• The task
Once you find the line with "At the r2SCAN+U shifted to the HSE06 gap level, triclinic" in the entries below, return exactly every line from it through the line with "number of 30.".

• Information shown
———
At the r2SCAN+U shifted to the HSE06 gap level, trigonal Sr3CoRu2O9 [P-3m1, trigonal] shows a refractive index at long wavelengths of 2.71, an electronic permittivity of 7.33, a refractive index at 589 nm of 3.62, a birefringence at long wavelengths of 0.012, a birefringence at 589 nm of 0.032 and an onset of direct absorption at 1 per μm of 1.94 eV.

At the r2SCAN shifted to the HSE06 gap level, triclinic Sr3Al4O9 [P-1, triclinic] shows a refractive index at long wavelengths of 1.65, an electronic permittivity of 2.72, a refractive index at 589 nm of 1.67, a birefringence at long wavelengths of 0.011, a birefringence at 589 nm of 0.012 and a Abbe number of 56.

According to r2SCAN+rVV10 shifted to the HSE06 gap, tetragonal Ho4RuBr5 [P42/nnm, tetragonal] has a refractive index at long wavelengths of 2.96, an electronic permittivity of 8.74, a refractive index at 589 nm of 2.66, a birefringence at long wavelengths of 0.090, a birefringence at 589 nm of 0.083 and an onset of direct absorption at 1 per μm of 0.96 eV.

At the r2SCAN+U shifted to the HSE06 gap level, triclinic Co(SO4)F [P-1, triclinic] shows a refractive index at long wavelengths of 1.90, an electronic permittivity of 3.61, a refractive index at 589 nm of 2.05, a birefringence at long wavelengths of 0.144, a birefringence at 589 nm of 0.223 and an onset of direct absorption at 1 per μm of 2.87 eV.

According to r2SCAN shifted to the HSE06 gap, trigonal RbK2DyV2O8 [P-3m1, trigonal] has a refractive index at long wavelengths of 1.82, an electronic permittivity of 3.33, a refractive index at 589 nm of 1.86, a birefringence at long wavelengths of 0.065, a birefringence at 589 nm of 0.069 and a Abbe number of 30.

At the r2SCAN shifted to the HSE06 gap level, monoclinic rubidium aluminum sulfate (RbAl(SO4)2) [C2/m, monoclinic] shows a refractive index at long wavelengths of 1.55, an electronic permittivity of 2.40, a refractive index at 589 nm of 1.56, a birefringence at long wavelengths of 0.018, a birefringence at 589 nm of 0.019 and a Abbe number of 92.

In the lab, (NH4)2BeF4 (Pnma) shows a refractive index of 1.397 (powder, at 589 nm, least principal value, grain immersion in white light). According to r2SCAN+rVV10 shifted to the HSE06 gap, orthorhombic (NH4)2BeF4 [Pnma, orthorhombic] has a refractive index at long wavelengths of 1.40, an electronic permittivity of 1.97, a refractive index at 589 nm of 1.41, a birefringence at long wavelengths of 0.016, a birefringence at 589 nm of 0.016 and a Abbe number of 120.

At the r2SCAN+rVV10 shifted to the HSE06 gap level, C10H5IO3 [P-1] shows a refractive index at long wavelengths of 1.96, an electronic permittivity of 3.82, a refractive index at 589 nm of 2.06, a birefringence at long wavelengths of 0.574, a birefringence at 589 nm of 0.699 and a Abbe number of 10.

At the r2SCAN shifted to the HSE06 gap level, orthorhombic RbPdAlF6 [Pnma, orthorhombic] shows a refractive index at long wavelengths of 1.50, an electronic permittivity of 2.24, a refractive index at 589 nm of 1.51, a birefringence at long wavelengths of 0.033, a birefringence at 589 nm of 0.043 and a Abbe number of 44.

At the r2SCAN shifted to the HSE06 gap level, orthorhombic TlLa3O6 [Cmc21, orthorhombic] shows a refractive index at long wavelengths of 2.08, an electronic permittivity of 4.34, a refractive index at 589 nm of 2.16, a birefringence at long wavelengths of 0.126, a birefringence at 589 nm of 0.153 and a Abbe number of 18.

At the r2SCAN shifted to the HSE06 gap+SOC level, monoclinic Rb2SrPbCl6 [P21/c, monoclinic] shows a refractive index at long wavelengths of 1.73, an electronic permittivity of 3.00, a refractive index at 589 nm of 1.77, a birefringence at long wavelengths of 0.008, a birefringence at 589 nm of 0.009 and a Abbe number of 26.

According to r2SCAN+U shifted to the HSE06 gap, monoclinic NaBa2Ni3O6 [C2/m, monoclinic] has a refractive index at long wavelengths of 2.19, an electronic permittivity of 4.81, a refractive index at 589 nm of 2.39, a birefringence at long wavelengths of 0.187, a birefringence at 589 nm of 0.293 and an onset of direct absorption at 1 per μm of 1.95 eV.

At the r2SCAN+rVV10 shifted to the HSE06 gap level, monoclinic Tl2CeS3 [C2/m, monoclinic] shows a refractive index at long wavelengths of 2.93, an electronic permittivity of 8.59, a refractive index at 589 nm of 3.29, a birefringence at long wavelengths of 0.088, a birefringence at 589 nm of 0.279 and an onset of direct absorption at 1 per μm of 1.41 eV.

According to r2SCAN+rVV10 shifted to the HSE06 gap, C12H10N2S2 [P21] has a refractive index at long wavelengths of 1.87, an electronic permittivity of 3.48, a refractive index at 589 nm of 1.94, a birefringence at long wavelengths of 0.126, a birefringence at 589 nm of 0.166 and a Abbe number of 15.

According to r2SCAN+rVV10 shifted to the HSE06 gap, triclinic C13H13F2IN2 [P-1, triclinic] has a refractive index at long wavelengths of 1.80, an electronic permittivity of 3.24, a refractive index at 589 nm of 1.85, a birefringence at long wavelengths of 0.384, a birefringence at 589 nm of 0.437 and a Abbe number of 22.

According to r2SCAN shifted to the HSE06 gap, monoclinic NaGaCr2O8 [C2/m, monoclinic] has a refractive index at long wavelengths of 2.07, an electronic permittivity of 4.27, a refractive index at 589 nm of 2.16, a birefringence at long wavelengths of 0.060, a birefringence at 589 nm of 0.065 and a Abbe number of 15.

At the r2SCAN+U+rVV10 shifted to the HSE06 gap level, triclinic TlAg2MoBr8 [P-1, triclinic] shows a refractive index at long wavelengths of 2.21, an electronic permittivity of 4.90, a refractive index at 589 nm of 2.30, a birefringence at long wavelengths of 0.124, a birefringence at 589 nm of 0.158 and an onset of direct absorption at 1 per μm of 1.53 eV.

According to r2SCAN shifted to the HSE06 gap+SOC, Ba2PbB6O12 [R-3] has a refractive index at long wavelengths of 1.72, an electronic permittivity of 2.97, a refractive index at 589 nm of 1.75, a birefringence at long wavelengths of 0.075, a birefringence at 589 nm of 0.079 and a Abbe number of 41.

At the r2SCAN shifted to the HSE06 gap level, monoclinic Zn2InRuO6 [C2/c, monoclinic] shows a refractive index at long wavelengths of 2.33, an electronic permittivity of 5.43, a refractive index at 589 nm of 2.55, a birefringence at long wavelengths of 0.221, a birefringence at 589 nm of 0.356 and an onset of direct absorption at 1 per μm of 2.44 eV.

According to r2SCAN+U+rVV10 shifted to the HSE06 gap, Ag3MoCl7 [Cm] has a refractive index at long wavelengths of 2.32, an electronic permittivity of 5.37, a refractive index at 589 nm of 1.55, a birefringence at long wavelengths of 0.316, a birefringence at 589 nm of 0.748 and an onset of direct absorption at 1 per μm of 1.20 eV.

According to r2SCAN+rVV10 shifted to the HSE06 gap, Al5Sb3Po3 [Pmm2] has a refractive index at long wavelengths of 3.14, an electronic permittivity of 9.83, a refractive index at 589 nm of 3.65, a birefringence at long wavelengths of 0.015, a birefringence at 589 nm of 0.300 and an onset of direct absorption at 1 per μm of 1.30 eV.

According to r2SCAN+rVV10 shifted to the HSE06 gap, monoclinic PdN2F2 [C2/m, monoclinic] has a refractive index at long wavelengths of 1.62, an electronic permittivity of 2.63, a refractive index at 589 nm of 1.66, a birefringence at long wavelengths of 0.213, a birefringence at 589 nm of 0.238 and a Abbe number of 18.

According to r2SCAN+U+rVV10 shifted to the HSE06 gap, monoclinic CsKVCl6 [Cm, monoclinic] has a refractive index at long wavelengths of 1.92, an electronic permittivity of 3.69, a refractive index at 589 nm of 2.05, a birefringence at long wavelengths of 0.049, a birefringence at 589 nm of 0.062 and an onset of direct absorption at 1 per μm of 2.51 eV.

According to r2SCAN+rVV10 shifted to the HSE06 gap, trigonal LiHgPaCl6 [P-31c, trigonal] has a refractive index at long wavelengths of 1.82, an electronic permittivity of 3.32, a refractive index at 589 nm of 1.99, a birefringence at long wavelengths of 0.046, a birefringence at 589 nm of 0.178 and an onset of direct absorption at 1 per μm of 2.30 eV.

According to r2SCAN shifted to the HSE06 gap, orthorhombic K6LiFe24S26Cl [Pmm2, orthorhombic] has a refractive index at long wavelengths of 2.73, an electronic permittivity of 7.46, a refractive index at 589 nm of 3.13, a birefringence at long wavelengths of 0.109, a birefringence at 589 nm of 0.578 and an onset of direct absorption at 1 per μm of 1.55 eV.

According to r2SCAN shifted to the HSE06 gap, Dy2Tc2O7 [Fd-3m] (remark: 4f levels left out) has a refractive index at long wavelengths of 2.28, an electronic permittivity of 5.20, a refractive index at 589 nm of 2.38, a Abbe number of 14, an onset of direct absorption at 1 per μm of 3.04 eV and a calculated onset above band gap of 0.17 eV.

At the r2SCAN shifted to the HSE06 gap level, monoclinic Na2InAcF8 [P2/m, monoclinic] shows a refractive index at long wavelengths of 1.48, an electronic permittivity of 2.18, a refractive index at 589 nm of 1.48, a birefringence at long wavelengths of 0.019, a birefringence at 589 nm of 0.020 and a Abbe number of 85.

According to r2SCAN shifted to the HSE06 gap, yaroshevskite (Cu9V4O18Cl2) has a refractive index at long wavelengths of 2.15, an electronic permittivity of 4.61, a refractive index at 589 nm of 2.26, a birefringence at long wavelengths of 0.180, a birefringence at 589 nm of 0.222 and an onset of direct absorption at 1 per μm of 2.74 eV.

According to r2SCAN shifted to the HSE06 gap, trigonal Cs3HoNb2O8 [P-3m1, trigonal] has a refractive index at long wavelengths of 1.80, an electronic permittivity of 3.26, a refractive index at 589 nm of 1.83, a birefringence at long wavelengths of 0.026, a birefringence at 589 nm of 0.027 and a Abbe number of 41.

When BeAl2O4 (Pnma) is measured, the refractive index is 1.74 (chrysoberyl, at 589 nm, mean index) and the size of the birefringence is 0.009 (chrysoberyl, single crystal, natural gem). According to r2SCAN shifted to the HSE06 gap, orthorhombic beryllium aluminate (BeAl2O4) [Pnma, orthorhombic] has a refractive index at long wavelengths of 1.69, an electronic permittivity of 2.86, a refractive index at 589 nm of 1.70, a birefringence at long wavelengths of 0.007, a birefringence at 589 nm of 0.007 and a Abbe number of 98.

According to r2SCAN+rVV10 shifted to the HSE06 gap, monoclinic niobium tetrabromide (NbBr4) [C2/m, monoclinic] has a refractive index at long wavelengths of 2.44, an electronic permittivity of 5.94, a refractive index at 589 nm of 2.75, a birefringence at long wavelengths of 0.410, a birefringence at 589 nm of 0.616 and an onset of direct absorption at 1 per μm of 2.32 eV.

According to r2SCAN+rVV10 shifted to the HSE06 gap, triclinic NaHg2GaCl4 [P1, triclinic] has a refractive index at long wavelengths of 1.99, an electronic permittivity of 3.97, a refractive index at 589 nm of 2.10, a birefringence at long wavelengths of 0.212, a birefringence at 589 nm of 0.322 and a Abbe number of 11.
———
• Task result
At the r2SCAN+U shifted to the HSE06 gap level, triclinic Co(SO4)F [P-1, triclinic] shows a refractive index at long wavelengths of 1.90, an electronic permittivity of 3.61, a refractive index at 589 nm of 2.05, a birefringence at long wavelengths of 0.144, a birefringence at 589 nm of 0.223 and an onset of direct absorption at 1 per μm of 2.87 eV.

According to r2SCAN shifted to the HSE06 gap, trigonal RbK2DyV2O8 [P-3m1, trigonal] has a refractive index at long wavelengths of 1.82, an electronic permittivity of 3.33, a refractive index at 589 nm of 1.86, a birefringence at long wavelengths of 0.065, a birefringence at 589 nm of 0.069 and a Abbe number of 30.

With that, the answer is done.